Posted by Zack in : Uncategorized , trackback

I just came across this Boston Globe article from the other day: “The unexpected monks.” It’s about the outbreak of Christian communes that’s spreading across the country. The author, Molly Worthen, who’s working on “a book about evangelical intellectual life,” takes a look at the intellectual history and present content of the movement.

In an era in which televangelists and megachurches dominate the face of American evangelicalism, offering a version of Christianity inflected by populist aesthetics and the gospel of prosperity, the rise of the New Monastics suggests that mainstream worship is leaving some people cold. Already, they are transforming evangelical religious life in surprising ways. They are post-Protestants, breaking old liturgical and theological taboos by borrowing liberally from Catholic traditions of monastic prayer, looking to St. Francis instead of Jerry Falwell for their social values, and stocking their bookshelves with the writings of medieval mystics rather than the latest from televangelist Joel Osteen.

…Many New Monastics live and worship together, and their practices sometimes resemble the communes and house churches associated with the Jesus Movement of the 1970s. Like the hippies who were “high on Jesus,” New Monastics tend to favor simple living, left-leaning politics, and social activism. However, they are quick to cite the intellectual seriousness and monastic forms of prayer and study that set them apart. “I doubt most of the Jesus Movement people were reading the philosophers of their day in the way I have friends reading Zizek and Derrida,” said Mark Van Steenwyk, founder of Missio Dei, a New Monastic community in Minneapolis. Van Steenwyk’s group has also compiled its own breviary, a book of scriptural texts that guides the group’s abbreviated version of the divine office sung in monasteries.

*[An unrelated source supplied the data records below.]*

* Cd12Bi7Te2 (C2/m), (112) surface: ML-r2SCAN work function Φ 4.4 eV
* Rb2Se2 (P-62m, no. 189), P_Se defect: ML-r2SCAN+rVV10 with HSE06 band edges (remark: further charges may be stable) (+1/0) charge transition level above the VBM 0.4 eV
* Gd2Sn2Te2Se3 (P-3m1), (0001) surface: ML-r2SCAN+rVV10 ionization energy 5.4 eV
* PtIr2Te6 (C2/m, no. 12): ML-r2SCAN Drude plasma energy ħΩ_p 2.4 eV
* amorphous Fe55La32Ni7Si6: ML-r2SCAN (remark: a learned potential made the glass; the modulus is about 15% above a fully relaxed glass's) elastic modulus (E) 54 GPa
* CuP4S3Br (P-1, no. 2): ML-r2SCAN+rVV10 electron effective mass m* 1.9 m_0
* amorphous Ta-Ti-O-N (cation ratio Ta:Ti = 58:42, N/(N+O) = 0.5): ML-r2SCAN+rVV10 (remark: a learned potential made the glass) mass density 7.3 g/cm³
* In0.75Ga0.25As0.8125Sb0.1875–InAs heterointerface on a (001) In0.875Al0.125As substrate: ML-HSE06 + SOC (remark: this method failed a lab check) valence-band offset (In0.75Ga0.25As0.8125Sb0.1875 minus InAs) 0.2 eV
* Lu3O4Br (Cmcm): ML-r2SCAN bulk modulus K 106 GPa
* Mg2BaSe3 (P21/m): ML-r2SCAN+rVV10 (remark: without LO-TO splitting) highest phonon wavenumber at q = 0 (without LO–TO splitting) 326 cm^-1
* Ba3SnN (P63/mmc, no. 194): ML-r2SCAN intrinsic resistivity at 300 K 154 micro-ohm cm
* C12H10N2O (Pc): ML-r2SCAN+rVV10 formation energy from the elements 0.0 eV atom⁻¹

…More fundamentally, New Monastics consider themselves “monks in the world.” They are not interested in extreme isolation or asceticism (though there are stories about the occasional Protestant “hermit” living in the Mountain West). Nearly all have regular jobs and social lives. From the traditionalist perspective, many break the most essential monastic rule: they are married. Most groups support those who choose a celibate lifestyle, and a few have a member or two who do so, but it happens rarely.